I have been reading about Factory pattern a lot lately. I am trying to figure out the best way to implement it. In the book C # Agile Principles patterns and practice the recommendation is to create the Factory like this:

public class ShapeFactoryImplementation : ShapeFactory {
    public Shape Make(string name) {
        if (name.Equals("Circle"))
            return new Circle();
        else if (name.Equals("Square"))
            return new Square();
        else
            throw new Exception("ShapeFactory cannot create: {0}", name);
        }
    }

Rather than...

public class ShapeFactoryImplementation : ShapeFactory {
    public Shape MakeCircle() {
        return new Circle();
    }

    public Shape MakeSquare() {
        return new Square();
    }
}

Please tell me what are your thoughts? Or maybe there is a better way to implement the factory pattern?

The main point of the factory pattern is to de-couple the client from the creation of objects.

In your second example, the client has hard-coded the shape to create, such as MakeCircle, and therefore tightly couples the object creation and the client.

In the first version the interface of ShapeFactoryImplementation remains the same. In the second every time you add a new method you have a new interface.

In my opinion both of these implementations break at least couple of rules, Single Responsibility Principle (ok, you could argue that it's responsible for creation, but IMO that's too broad responsibility) and Open/Closed Principle (every time you add a shape you need to change the class). Not to mention the fact, that the first implementation doesn't allow you to provide parameters for constructors. The way I tend to solve this is to use the following approach:

    public struct ShapeCreationSettings
    {
        public Predicate<string> Predicate;
        public Func<IShapeCreationParams, Shape> Creator;
    }

    public interface IShapeCreationParams
    {}

    public struct CircleCreationParams : IShapeCreationParams
    {
        public CircleCreationParams(int r) : this()
        {
            R = r;
        }

        public int R  { get; private set; }
    }

    public struct SquareCreationParams : IShapeCreationParams
    {
        public SquareCreationParams(int a) : this()
        {
            A = a;
        }

        public int A { get; private set; }

    }

    public class ShapeFactory : IShapeFactory
    {
        protected static List<ShapeCreationSettings> settings = new List<ShapeCreationSettings>();

        static ShapeFactory()
        {
            settings.Add(new ShapeCreationSettings
            {
                Predicate = t => t.Equals("Circle"),
                Creator = p => new Circle(((CircleCreationParams) p).R)
            });
            settings.Add(new ShapeCreationSettings
            {
                Predicate = t => t.Equals("Square"),
                Creator = p => new Square(((SquareCreationParams)p).A)
            });
        }

        public Shape Create(string name, IShapeCreationParams p)
        {
            return settings.FirstOrDefault(s => s.Predicate(name)).Creator(p);
        }
    } 

For the sake of the example, the creation settings are set using static constructor, which still requires the class to change, in real scenario I'd add a AddSettings method for this or rely on IoC container (if it'd provide such functionality).
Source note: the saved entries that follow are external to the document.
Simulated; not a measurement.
{"series": "SiFI2* → SiI2* + F*, on the clean faces of conductors", "what_changes": "the face", "about": "These values are gathered from the members' own records, and the series may have further members that aren't given here. A pair of members is compared in the methods that have both. The methods disagree on it if two put it in opposite orders, each by more than any stated margin, and it's otherwise too close to tell if one is within that margin. Signs are counted likewise. A percentage is null where the mean size is within the margin. Agreement between methods doesn't show that they're right.", "quantities": [{"quantity": "the reaction's energy, in eV", "methods_and_checks": ["Plane-wave PAW DFT. rev-vdW-DF2 made the structures and vibrations, from starts that learned potentials proposed, and r²SCAN+rVV10, optB88-vdW and RPBE are single points on those structures. optB88-vdW is close kin to rev-vdW-DF2, so their agreement shows little, and RPBE has no dispersion, so it binds large fragments too weakly. A star marks what is adsorbed. Each fragment is alone in its cell on a clean face, where a film that grows is crowded and rough. Energies are electronic, with no zero-point energy unless they say so. Against 9 binding energies of H, O and small molecules on Ru, Rh and Ir, derived from measurements, the mean absolute error was 0.33 eV (29% of the mean size) in rev-vdW-DF2, 0.49 (43%) in r²SCAN+rVV10, 0.33 (29%) in optB88-vdW and 0.29 (25%) in RPBE. In rev-vdW-DF2, all of them were too strong. RPBE's error is mostly that of NH₃ and two alkanes, which it binds too weakly or not at all. In rev-vdW-DF2, 7 differences between them of over 0.2 eV (0.61 on average) were 25% off, and 100% had the right sign. So rev-vdW-DF2 missed our pass mark (0.2 eV and 25%, with differences under 50% off and 85% right in sign). Trends between faces are barely tested. No measured case had a halogen, a precursor or a large ligand, or was on Mo or a compound."], "members": [{"member": "C49-TiSi₂(021)", "rev-vdW-DF2": -0.28, "r²SCAN+rVV10": -0.18, "optB88-vdW": -0.15, "RPBE": 0.06}, {"member": "C54-TiSi₂(111)", "rev-vdW-DF2": 0.25, "r²SCAN+rVV10": 0.3, "optB88-vdW": 0.26, "RPBE": 0.14}, {"member": "C54-TiSi₂(131)", "rev-vdW-DF2": -0.04, "r²SCAN+rVV10": -0.05, "optB88-vdW": -0.11, "RPBE": -0.26}, {"member": "CoSi(100)", "rev-vdW-DF2": 0.17, "r²SCAN+rVV10": 0.1, "optB88-vdW": 0.24, "RPBE": 0.19}, {"member": "CoSi₂(111)", "rev-vdW-DF2": 0.18, "r²SCAN+rVV10": 0.13, "optB88-vdW": 0.18, "RPBE": 0.13}, {"member": "CsCl-type RuSi(110)", "rev-vdW-DF2": 1.12, "r²SCAN+rVV10": 1.37, "optB88-vdW": 0.97, "RPBE": 1.16}, {"member": "IrSi(011)", "rev-vdW-DF2": -0.6, "r²SCAN+rVV10": -0.67, "optB88-vdW": -0.57, "RPBE": -0.6}, {"member": "MnP-type RhSi(011)", "rev-vdW-DF2": -0.51, "r²SCAN+rVV10": -0.53, "optB88-vdW": -0.49, "RPBE": -0.42}, {"member": "Mo₃Si(110)", "rev-vdW-DF2": 0.38, "r²SCAN+rVV10": 0.53, "optB88-vdW": 0.38, "RPBE": 0.42}, {"member": "NbSi₂(10-12)", "note": "SiI2* moves distant atoms of the slab by up to 0.8 Å, so its energy may include a change of the face itself.", "rev-vdW-DF2": 0.1, "r²SCAN+rVV10": -0.17, "optB88-vdW": 0.17, "RPBE": 0.15}, {"member": "NiSi(111)", "note": "SiI2* moves an atom of the slab by 0.88 Å, so it doesn't simply lie on the face as that was cut. ", "rev-vdW-DF2": -0.59, "r²SCAN+rVV10": -0.89, "optB88-vdW": -0.53, "RPBE": -0.61}, {"member": "PtSi(011)", "rev-vdW-DF2": -0.44, "r²SCAN+rVV10": -0.41, "optB88-vdW": -0.39, "RPBE": -0.16}, {"member": "TaSi₂(10-12)", "rev-vdW-DF2": 0.27, "r²SCAN+rVV10": 0.27, "optB88-vdW": 0.29, "RPBE": 0.16}, {"member": "hexagonal MoSi₂(10-11)", "note": "SiI2* moves an atom of the slab by 0.87 Å, so it doesn't simply lie on the face as that was cut.", "rev-vdW-DF2": -0.26, "r²SCAN+rVV10": -0.31, "optB88-vdW": -0.29, "RPBE": -0.23}, {"member": "tetragonal MoSi₂(112)", "note": "SiI2* has a pose 0.12 eV lower in rev-vdW-DF2 that counts as broken, though its Si–I distance is only 3.30 Å, so its energy depends on where a bond is taken to end.", "rev-vdW-DF2": -0.28, "r²SCAN+rVV10": -0.3, "optB88-vdW": -0.32, "RPBE": -0.35}, {"member": "tetragonal WSi₂(112)", "note": "SiFI2* moves distant atoms of the slab by up to 0.47 Å, so its energy may include a change of the face itself. SiI2* has a pose 0.14 eV lower in rev-vdW-DF2 that counts as broken, though its I–Si distance is only 3.29 Å, so its energy depends on where a bond is taken to end.", "rev-vdW-DF2": -0.33, "r²SCAN+rVV10": -0.38, "optB88-vdW": -0.38, "RPBE": -0.39}, {"member": "δ-Ni₂Si(100)", "rev-vdW-DF2": 0.55, "r²SCAN+rVV10": 0.71, "optB88-vdW": 0.53, "RPBE": 0.73}], "agreement": {"margin": 0.05, "all methods but RPBE": {"on_each_member's_sign": {"agree": 15, "disagree": 1, "too_close_to_tell": 1}, "on_each_pair's_order": {"agree": 120, "disagree": 1, "too_close_to_tell": 15}}, "all methods": {"on_each_member's_sign": {"agree": 14, "disagree": 2, "too_close_to_tell": 1}, "on_each_pair's_order": {"agree": 110, "disagree": 6, "too_close_to_tell": 20}}, "r²SCAN+rVV10 against rev-vdW-DF2": {"on_each_member's_sign": {"agree": 15, "disagree": 1, "too_close_to_tell": 1}, "on_each_pair's_order": {"agree": 125, "disagree": 1, "too_close_to_tell": 10}, "mean_difference": -0.01, "mean_absolute_difference_as_percent_of_the_mean_size": 26.0, "mean_absolute_difference_in_changes_between_members_as_percent_of_their_mean_size": 29.0}, "optB88-vdW against rev-vdW-DF2": {"on_each_member's_sign": {"agree": 16, "disagree": 0, "too_close_to_tell": 1}, "on_each_pair's_order": {"agree": 122, "disagree": 0, "too_close_to_tell": 14}, "mean_difference": 0.00588, "mean_absolute_difference_as_percent_of_the_mean_size": 12.9, "mean_absolute_difference_in_changes_between_members_as_percent_of_their_mean_size": 14.0}, "RPBE against rev-vdW-DF2": {"on_each_member's_sign": {"agree": 15, "disagree": 1, "too_close_to_tell": 1}, "on_each_pair's_order": {"agree": 113, "disagree": 5, "too_close_to_tell": 18}, "mean_difference": 0.0253, "mean_absolute_difference_as_percent_of_the_mean_size": 26.9, "mean_absolute_difference_in_changes_between_members_as_percent_of_their_mean_size": 29.8}}}, {"quantity": "the barrier, as the rise from the reactants to the highest of them, the top and the products, in eV", "methods_and_checks": ["Plane-wave PAW DFT. rev-vdW-DF2 made the structures and vibrations, from starts that learned potentials proposed, and r²SCAN+rVV10, optB88-vdW and RPBE are single points on those structures. optB88-vdW is close kin to rev-vdW-DF2, so their agreement shows little, and RPBE has no dispersion, so it binds large fragments too weakly. A star marks what is adsorbed. Each fragment is alone in its cell on a clean face, where a film that grows is crowded and rough. Energies are electronic, with no zero-point energy unless they say so. Against 15 barriers of small molecules on Ru, Rh, Ir and NiAl, derived from measurements (three are those of functionals that match molecular beams, one of them RPBE), the mean absolute error was 0.41 eV (46% of the mean size) in rev-vdW-DF2, 0.50 (55%) in r²SCAN+rVV10, 0.35 (39%) in optB88-vdW and 0.16 (18%) in RPBE. On average rev-vdW-DF2 put the 7 from the gas 0.56 eV (77%) too low, the 5 splittings on the surface 0.29 eV (31%) too low and the 3 recombinations 0.28 eV (22%) too high. In rev-vdW-DF2, 29 differences between them of over 0.2 eV (0.87 on average) were 58% off, and 86% had the right sign. So rev-vdW-DF2 missed our pass mark (0.2 eV and 25%, with differences under 50% off and 85% right in sign). RPBE met it. Trends between faces are barely tested. No measured case had a halogen, a precursor or a large ligand, or was on Mo or a silicide."], "members": [{"member": "C49-TiSi₂(021)", "note": "On the lowest proposed path DFT couldn't converge this step's saddle, so the barrier is only an estimate, which may be too high or too low. The top moves an atom of the slab by 1.22 Å, so it doesn't simply lie on the face as that was cut.", "rev-vdW-DF2": 0.59, "r²SCAN+rVV10": 0.73, "optB88-vdW": 0.61, "RPBE": 0.88}, {"member": "C54-TiSi₂(111)", "rev-vdW-DF2": 0.53, "r²SCAN+rVV10": 0.59, "optB88-vdW": 0.52, "RPBE": 0.51}, {"member": "C54-TiSi₂(131)", "note": "Further bonds part past its top. ", "rev-vdW-DF2": 0.51, "r²SCAN+rVV10": 0.58, "optB88-vdW": 0.48, "RPBE": 0.4}, {"member": "CoSi(100)", "rev-vdW-DF2": 1.62, "r²SCAN+rVV10": 1.74, "optB88-vdW": 1.7, "RPBE": 1.7}, {"member": "CoSi₂(111)", "rev-vdW-DF2": 0.5, "r²SCAN+rVV10": 0.53, "optB88-vdW": 0.5, "RPBE": 0.48}, {"member": "CsCl-type RuSi(110)", "rev-vdW-DF2": 1.35, "r²SCAN+rVV10": 1.5, "optB88-vdW": 1.23, "RPBE": 1.18}, {"member": "IrSi(011)", "rev-vdW-DF2": 0.44, "r²SCAN+rVV10": 0.49, "optB88-vdW": 0.46, "RPBE": 0.54}, {"member": "MnP-type RhSi(011)", "note": "DFT also converged a saddle 0.26 eV below this top, which isn't used, as another bond parted or formed below it, or the surface changed. If that is a way to make this step, the barrier is too high.", "rev-vdW-DF2": 0.55, "r²SCAN+rVV10": 0.59, "optB88-vdW": 0.55, "RPBE": 0.54}, {"member": "Mo₃Si(110)", "rev-vdW-DF2": 1.1, "r²SCAN+rVV10": 1.14, "optB88-vdW": 1.09, "RPBE": 0.94}, {"member": "NbSi₂(10-12)", "note": "SiI2* moves distant atoms of the slab by up to 0.8 Å, so its energy may include a change of the face itself.", "rev-vdW-DF2": 0.59, "r²SCAN+rVV10": 0.65, "optB88-vdW": 0.6, "RPBE": 0.58}, {"member": "NiSi(111)", "note": "In DFT a rough band between a minimum of the reactants and one of the products showed no saddle above both, so the top is the highest minimum on it. SiI2* moves an atom of the slab by 0.88 Å, so it doesn't simply lie on the face as that was cut. ", "rev-vdW-DF2": 0.51, "r²SCAN+rVV10": 0.53, "optB88-vdW": 0.5, "RPBE": 0.41}, {"member": "NiSi₂(111)", "rev-vdW-DF2": 0.96, "r²SCAN+rVV10": 1.1, "optB88-vdW": 1.04, "RPBE": 1.1}, {"member": "PtSi(011)", "rev-vdW-DF2": 0.57, "r²SCAN+rVV10": 0.72, "optB88-vdW": 0.61, "RPBE": 0.98}, {"member": "TaSi₂(10-12)", "rev-vdW-DF2": 0.57, "r²SCAN+rVV10": 0.62, "optB88-vdW": 0.58, "RPBE": 0.57}, {"member": "hexagonal MoSi₂(10-11)", "note": "SiI2* moves an atom of the slab by 0.87 Å, so it doesn't simply lie on the face as that was cut.", "rev-vdW-DF2": 0.68, "r²SCAN+rVV10": 0.77, "optB88-vdW": 0.69, "RPBE": 0.77}, {"member": "tetragonal MoSi₂(112)", "note": "On the lowest proposed path DFT couldn't converge this step's saddle, so the barrier is only an estimate, which may be too high or too low. SiI2* has a pose 0.12 eV lower in rev-vdW-DF2 that counts as broken, though its Si–I distance is only 3.30 Å, so its energy depends on where a bond is taken to end.", "rev-vdW-DF2": 0.48, "r²SCAN+rVV10": 0.53, "optB88-vdW": 0.47, "RPBE": 0.53}, {"member": "tetragonal WSi₂(112)", "note": "SiFI2* moves distant atoms of the slab by up to 0.47 Å, so its energy may include a change of the face itself. SiI2* has a pose 0.14 eV lower in rev-vdW-DF2 that counts as broken, though its I–Si distance is only 3.29 Å, so its energy depends on where a bond is taken to end.", "rev-vdW-DF2": 0.9, "r²SCAN+rVV10": 1.06, "optB88-vdW": 0.82, "RPBE": 0.82}, {"member": "δ-Ni₂Si(100)", "rev-vdW-DF2": 1.55, "r²SCAN+rVV10": 1.78, "optB88-vdW": 1.51, "RPBE": 1.52}], "agreement": {"margin": 0.05, "all methods but RPBE": {"on_each_member's_sign": {"agree": 18, "disagree": 0}, "on_each_pair's_order": {"agree": 117, "disagree": 0, "too_close_to_tell": 36}}, "all methods": {"on_each_member's_sign": {"agree": 18, "disagree": 0}, "on_each_pair's_order": {"agree": 106, "disagree": 8, "too_close_to_tell": 39}}, "r²SCAN+rVV10 against rev-vdW-DF2": {"on_each_member's_sign": {"agree": 18, "disagree": 0}, "on_each_pair's_order": {"agree": 118, "disagree": 0, "too_close_to_tell": 35}, "mean_difference": 0.0917, "mean_absolute_difference_as_percent_of_the_mean_size": 11.8, "mean_absolute_difference_in_changes_between_members_as_percent_of_their_mean_size": 16.5}, "optB88-vdW against rev-vdW-DF2": {"on_each_member's_sign": {"agree": 18, "disagree": 0}, "on_each_pair's_order": {"agree": 122, "disagree": 0, "too_close_to_tell": 31}, "mean_difference": -0.00222, "mean_absolute_difference_as_percent_of_the_mean_size": 4.1, "mean_absolute_difference_in_changes_between_members_as_percent_of_their_mean_size": 13.0}, "RPBE against rev-vdW-DF2": {"on_each_member's_sign": {"agree": 18, "disagree": 0}, "on_each_pair's_order": {"agree": 109, "disagree": 8, "too_close_to_tell": 36}, "mean_difference": 0.025, "mean_absolute_difference_as_percent_of_the_mean_size": 13.4, "mean_absolute_difference_in_changes_between_members_as_percent_of_their_mean_size": 40.6}}}]}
and optB88-vdW the equations couldn't be integrated at some temperatures up to 400 °C, which count as giving no growth. Zn leaves as fast as its vapour pressure in the model allows at 50 to 75 °C in rev-vdW-DF2; 200 to 275 °C in r²SCAN+rVV10; 50 to 75 °C in optB88-vdW. That rate is an upper bound, and the pressure can be several powers of ten off, so any etching, onset or end of growth there is unsure.", "rev-vdW-DF2": 0.0, "r²SCAN+rVV10": 0.0, "optB88-vdW": 0.0, "RPBE": 0.0}, {"member": "chd", "note": "As the precursor lands, a ligand already lets go of much of its hold on the metal, so its binding includes that, and its first barriers aren't those of the whole molecule. Whether a search finds such a form is partly chance, and can make similar precursors' binding differ by over 2 eV. The precursor's carbon has no sink in the model's main runs, so any that stays shuts the face, and limits the growth by assumption. A lack of deposition by the precursor alone, or a window's upper end, is therefore no sign that it's stable. In the other limit, if its carbon can also become graphite with no barrier, which may be too easy, the precursor alone first goes on depositing at 625 °C in rev-vdW-DF2. Only bare C atoms and chains become graphite, so any other fragments can jam the face, and delay that by over 100 K.", "rev-vdW-DF2": 0.0, "r²SCAN+rVV10": 0.0, "optB88-vdW": 0.0, "RPBE": 0.0}], "agreement": {"margin": 25.0, "all methods but RPBE": {"on_each_member's_sign": {"agree": 0, "disagree": 0, "too_close_to_tell": 30}, "on_each_pair's_order": {"agree": 0, "disagree": 0, "too_close_to_tell": 435}}, "all methods": {"on_each_member's_sign": {"agree": 0, "disagree": 0, "too_close_to_tell": 30}, "on_each_pair's_order": {"agree": 0, "disagree": 0, "too_close_to_tell": 435}}, "r²SCAN+rVV10 against rev-vdW-DF2": {"on_each_member's_sign": {"agree": 0, "disagree": 0, "too_close_to_tell": 30}, "on_each_pair's_order": {"agree": 0, "disagree": 0, "too_close_to_tell": 435}, "mean_difference": 0.0, "mean_absolute_difference_as_percent_of_the_mean_size": null, "mean_absolute_difference_in_changes_between_members_as_percent_of_their_mean_size": null}, "optB88-vdW against rev-vdW-DF2": {"on_each_member's_sign": {"agree": 0, "disagree": 0, "too_close_to_tell": 30}, "on_each_pair's_order": {"agree": 0, "disagree": 0, "too_close_to_tell": 435}, "mean_difference": 0.0, "mean_absolute_difference_as_percent_of_the_mean_size": null, "mean_absolute_difference_in_changes_between_members_as_percent_of_their_mean_size": null}, "RPBE against rev-vdW-DF2": {"on_each_member's_sign": {"agree": 0, "disagree": 0, "too_close_to_tell": 30}, "on_each_pair's_order": {"agree": 0, "disagree": 0, "too_close_to_tell": 435}, "mean_difference": 22.5, "mean_absolute_difference_as_percent_of_the_mean_size": null, "mean_absolute_difference_in_changes_between_members_as_percent_of_their_mean_size": null}}}]}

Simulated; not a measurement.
{"formula": "Rb2Mn3S4", "space_group": "Ibam", "property": "lattice thermal conductivity", "of": {"temperature_K": 300}, "method": {"name": "the phonons' Boltzmann equation with three-phonon, four-phonon and isotope scattering but none by spins, and wave-like tunnelling between branches, on forces from r²SCAN+rVV10", "program": "The DFT code, phono3py 4.13 and FourPhonon 1.3, with our own scripts for the force constants", "known_error": "In our test of r²SCAN near 300 K on 44 crystals that are bonded in three dimensions, it lay typically 13% above single crystals' measured values and 50% above polycrystals', and one in ten was off by a factor of 2. None of those was a metal or a magnet, or held hydrogen."}, "notes": ["The crystal is taken as perfectly ordered, and any mixing of its elements on one kind of site, as in a solid solution, would usually lower the conductivity, and greatly if their masses differ widely.", "The conductivity is a mean over directions, for the perfect lattice as it is at 0 K, whether or not that survives to this temperature.", "The force constants were fitted to the forces in 78 randomly displaced supercells, with Born charges found by perturbation theory with PBEsol+U, on the crystal as relaxed in that, with a U of 3.9 eV on Mn.", "The forces are those of the antiferromagnetic state that was calculated, at 0 K. Heat that the spins carry is left out, and so is their scattering of phonons. That scattering would lower the lattice's part, above all where the spins are disordered. In our test at 300 K, MnF₂, MnO and MnTe, and NiO and Fe₂O₃ with a U, came out at 0.7 to 1.4 times their measured conductivities, but Cr₂O₃ at 3.4 times.", "The strongest bonds set the cubic forces' share, which says little of a loosely held atom.", "The carriers' medians are weighted by the heat that each mode carries, and that of the free path needn't be the product of the other two. These medians follow whichever modes still carry the heat, so more scattering can raise them.", "Branches are counted from the lowest at each wavevector.", "The phonons' mesh has 450 wavevectors, and a listed mode's share of the heat is that of all its equivalent wavevectors together. The modes nearest Γ also stand for the longer waves that the mesh misses, so their shares, and those of the lowest frequencies, depend on the mesh.", "Tunnelling between branches is in the conductivity, and is left out of the shares of the heat and of the medians.", "An element's sites are numbered in the order in which the structure lists them.", "The heat capacity and the diffusivity too are the vibrations' alone.", "Wavevectors q are in the reciprocal axes of the conventional cell.", "The remaining notes are on the crystal's structure and ground state.", "Without a U, the gap in r²SCAN+rVV10 of a compound with moments on an open d shell can be several times too narrow.", "r²SCAN+rVV10 can choose the wrong magnetic order, or give one to a crystal that really has none."], "caution": "The crystal's structure or ground state is in some doubt; see the notes after the results.", "values": {"conductivity_W_per_m_K": 1.9, "conductivity_by_axis_W_per_m_K": {"a": 2.2, "b": 1.9, "c": 1.5}, "isotopically_pure_conductivity_W_per_m_K": 1.9, "conductivity_in_100_nm_grains_W_per_m_K": 1.5, "conductivity_by_axis_within_one_100_nm_grain_W_per_m_K": {"a": 1.8, "b": 1.5, "c": 1.1}, "frequency_below_which_heat_is_carried_in_100_nm_grains_cm-1": {"50%": 53, "90%": 137}, "percent_of_heat_by_the_lowest_three_branches_in_100_nm_grains": 52, "lattice_thermal_diffusivity_mm2_per_s": 1.2, "isochoric_heat_capacity_MJ_per_m3_K": 1.6, "heat_carriers": {"median_free_path_nm": 17, "median_speed_km_per_s": 2.0, "median_lifetime_ps": 8.1, "percent_of_heat_capacity_that_carries_half_the_heat": 1.4}, "frequency_below_which_heat_is_carried_cm-1": {"50%": 45, "90%": 126}, "percent_of_heat_by_frequency_cm-1": {"0 to 20": 15, "20 to 40": 27, "40 to 60": 25, "60 to 80": 10, "80 to 100": 6, "100 to 120": 6, "120 to 140": 3, "140 to 160": 3, "over 160": 5}, "percent_of_heat_by_branch": {"1": 16, "2": 21, "3": 23, "4": 4, "5": 4, "6": 2, "7 to 54": 28}, "modes_that_carry_the_most_heat": [{"branch": 3, "at": "q = (0, 0, 1/5)", "equivalent_wavevectors": 2, "frequency_cm-1": 19, "speed_km_per_s": 3.8, "lifetime_ps": 67, "percent_of_heat": 3.5}, {"branch": 3, "at": "q = (1/9, 1/5, 0)", "equivalent_wavevectors": 4, "frequency_cm-1": 36, "speed_km_per_s": 3.9, "lifetime_ps": 25, "percent_of_heat": 3.2}, {"branch": 3, "at": "q = (0, 1/5, 0)", "equivalent_wavevectors": 2, "frequency_cm-1": 24, "speed_km_per_s": 4.0, "lifetime_ps": 30, "percent_of_heat": 2.2}, {"branch": 1, "at": "q = (0, 1/5, 1/5)", "equivalent_wavevectors": 4, "frequency_cm-1": 17, "speed_km_per_s": 2.1, "lifetime_ps": 62, "percent_of_heat": 2.1}, {"branch": 3, "at": "q = (1/9, 1/5, 1/5)", "equivalent_wavevectors": 8, "frequency_cm-1": 40, "speed_km_per_s": 3.8, "lifetime_ps": 10, "percent_of_heat": 2.1}, {"branch": 2, "at": "q = (0, 1/5, 0)", "equivalent_wavevectors": 2, "frequency_cm-1": 15, "speed_km_per_s": 2.4, "lifetime_ps": 71, "percent_of_heat": 2.0}, {"branch": 3, "at": "q = (1/9, 0, 0)", "equivalent_wavevectors": 2, "frequency_cm-1": 26, "speed_km_per_s": 3.9, "lifetime_ps": 24, "percent_of_heat": 2.0}, {"branch": 2, "at": "q = (1/9, 0, 0)", "equivalent_wavevectors": 2, "frequency_cm-1": 16, "speed_km_per_s": 2.5, "lifetime_ps": 56, "percent_of_heat": 1.8}], "heat_capacity_weighted_anharmonic_linewidth_percent_of_frequency": 1.6, "cubic_forces_at_classical_thermal_displacements_percent_of_harmonic": 22, "four_phonon_percent_of_heat_carrying_phonons_scattering": 14, "tunnelling_percent_of_conductivity": 8}, "structure": {"cell": {"a": 5.724, "b": 11.17, "c": 13.526}, "sites": [["Rb", "8j", 0.2331, 0.3797, 0], ["Mn", "4a", 0, 0, 0.25], ["Mn", "8g", 0, 0.2626, 0.25], ["S", "16k", 0.2268, 0.1325, 0.1485]], "relaxed_in": "r²SCAN+rVV10", "starting_structure": "a calculated one from the Materials Project"}, "ground_state": {"method": "r²SCAN+rVV10", "program": "dft", "energy_above_hull_meV_per_atom": 0, "magnetic_order": "antiferromagnetic"}, "notes_on_the_results": {"notes": ["The conductivity would be 18% higher without four-phonon scattering, and 1% lower in the relaxation-time approximation.", "Our own correction for the longest sound waves, which phono3py's mesh samples poorly, gives 10% of the conductivity.", "The grains' walls are taken to scatter every phonon. The conductivity in grains includes 0.15 W/(m K) of tunnelling, which was calculated again with the walls' scattering added to the modes' widths. The values by axis within one grain include tunnelling.", "Tunnelling isn't calculated again for the mean values without four-phonon scattering and with one isotope of each element, but is held at 0.15 W/(m K).", "By the fitted force constants, the lowest optical mode at Γ is 62 cm⁻¹, with 63% of its kinetic energy on Rb, 24% on Mn (18% on Mn2) and 13% on S; and the lowest mode of the waves that double the cell, at q = (0, 1/2, 1/2), is 39 cm⁻¹, with 46% of its kinetic energy on Rb, 28% on Mn (20% on Mn2) and 26% on S. Under 40 cm⁻¹ the fit can be off by tens of cm⁻¹, and can hide a weak instability. A mode can be low because its atoms are heavy, so these shares needn't show which atom is held most loosely.", "A separate calculation of its harmonic spectrum, by frozen waves, found no imaginary mode at its own wavevectors.", "The remaining notes are on the crystal's structure and ground state.", "Only estimates put some other structures of this formula higher, so one may still be lower. They rest partly on a stored DFT result in the DFT code's r²SCAN, shifted by a fit to the scale of the DFT code's r²SCAN+rVV10, and partly on a structure that a learned potential relaxed, and DFT didn't."]}, "run_times": {"this_property": ["Drawing of randomly displaced supercells: 2 s on 4 vCPUs (AMD EPYC).", "r²SCAN+rVV10 single point, 82 runs (spin-polarised): from 14 s (54 atoms, 4 k-points) to 79 s (90 atoms, 9 k-points) on 16 vCPUs, summing to 45 min.", "PBEsol+U single point (18 atoms, 24 k-points, spin-polarised): 20 s on 4 vCPUs (AMD EPYC).", "PBEsol+U single point (18 atoms, 135 k-points, spin-polarised): 20 s on 16 vCPUs (AMD EPYC).", "PBEsol+U relaxation (18 atoms, 24 k-points, spin-polarised, 5 steps): 14 s on 16 vCPUs (AMD EPYC).", "PBEsol+U single point with band energies, 2 runs (18 atoms, 135 k-points, spin-polarised): 31 s (bands at 19 k-points) and 48 s (bands at 59 k-points) on 16 vCPUs (AMD EPYC).", "PBEsol+U DFPT permittivity and Born charges with their ground state (18 atoms, 45 k-points, further k-points of its own for the field's response, spin-polarised): 63 s on 16 vCPUs (AMD EPYC).", "phono3py and FourPhonon, phonon Boltzmann transport with three-phonon scattering and randomly sampled four-phonon processes, after a fit of force constants to given forces (18 atoms, 450 three-phonon q-points): 4.6 min on 16 vCPUs (AMD EPYC).", "Together these used 14 vCPU-hours."]}}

By doing this you have the advantage of loose coupling (you can change how the objects are actually constructed in separation) and can add new types of shapes anytime you want without even rebuilding the factory. Plus you are able to provide shape-specific creation params to constructors.

Of course considering just this simple example of building shapes this seems over-engineered a little bit, but that's the approach I follow for more complex, real-life scenarios.

The main point of the factory pattern is to de-couple the client from the creation of objects.

In your second example, the client has hard-coded the shape to create, such as MakeCircle, and therefore tightly couples the object creation and the client.

If you think the use of strings in the first method to select the desired shape is ugly, why not use enums?

What the two you list here are called Simple Factory, The first one is better, because creation is mainly decided by parameter not method.

Actually Factory Method Pattern is official, Let's say there is a IFoo, and there are two implementation FooA, FooB as follows:

public interface IFoo
{
}
public class FooA : IFoo
{
}
public class FooB : IFoo
{
}

Then there is a problem when use IFoo in client application - How to create an implementation instance? Coupling exist because client depend on the creation of FooA / FooB, even FooC in feature, so we need de-coupling. We move the creation responsibility of IFoo implementation instance to another interface :

public interface IFooFactory
{
    IFoo CreateFoo();
}

to create FooA, we need:

public class FooAFactory : IFooFactory
{
    public IFoo CreateFoo()
    {
         return new FooA();
    }
}

to create FooB, we need:

public class FooBFactory : IFooFactory
{
    public IFoo CreateFoo()
    {
         return new FooB();
    }
}

The effect here is, when there is a FooC, we do not need to modify existing Factory, we just need to need implement another FooCFactory.

Personally I like the first. It allows you to easily expand the creation list. On the other hand the second relies on distinct methods to create new objects. If you add a method for a new shape it will break the ABI. You should change those methods to protected so new additions will keep the public interface and derived classes can still change how objects are constructed.